His special status helped get his company Signet Computers (renamed Strong Castle in 2013) contracts worth up to $500 million but also drew the scrutiny of the House Oversight and Government Reform Committee.
But on April 1 the 43-year-old Castillo was arrested by the Loudon County Sheriff’s office and is being charged with the murder of his estranged wife. The charge is first-degree murder.
The victim, Michelle G. Castillo, was found dead in her home on March 20th by police checking on her wellbeing.
“During the investigation the Loudoun County Sheriff’s Office executed multiple search warrants at two locations and conducted door-to-door canvasses throughout the area,” according to the Loudon County Sheriff’s office.
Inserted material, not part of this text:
First-principles data

tetragonal BaO<sub>4</sub>W by DFT (r2SCAN) => net magnetic moment μ 0.00 μ_B/atom
As<sub>2</sub>AuI<sub>8</sub>Li (#5) by DFT (r2SCAN) (remark: without LO-TO splitting) => highest Γ-point phonon frequency 232 cm⁻¹
B<sub>2</sub>BaHfO<sub>6</sub> (#148) by hybrid DFT (HSE06) => computed bandgap 6.59 eV
C<sub>3</sub>Lu<sub>2</sub>N<sub>6</sub> (#155) by DFT (r2SCAN) => electronic contribution to the dielectric constant 3.65, minimum optical phonon frequency at q = 0 64 cm⁻¹, max. Gamma-point phonon frequency (incl. LO/TO splitting) 2267 cm⁻¹, mean polar phonon frequency 157 cm⁻¹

Once approved, the disability enabled Castillo’s company access to government set-asides through VA’s Service-Disabled Veteran-Owned Small Business program.
Castillo told a VA examiner weighing the company’s application for entry into the special set-aside program about the “crosses I bear due to my service to our great country,” according to the House report.
He later told congressional investigators that his injury was debilitating over the years and that he’d had three foot fusions. Had Castillo completed his year at the preparatory school without injury, he wouldn’t have been considered a veteran, but a VA official told House investigators that cadets injured at school become veterans due to service-connected disability, the report said.
The House report also found Castillo’s newly purchased company had no experience with the IRS, but it still won lucrative information technology contracts worth up to $500 million in part because of its status as a HUBZone contractor and Castillo’s relationship with a top IRS contracting official.
Under Small Business Administration rules, a HUBZone, or Historically Underutilized Business Zone, designation gives contractors an edge in competing for federal work if they’re based in certain economically distressed areas.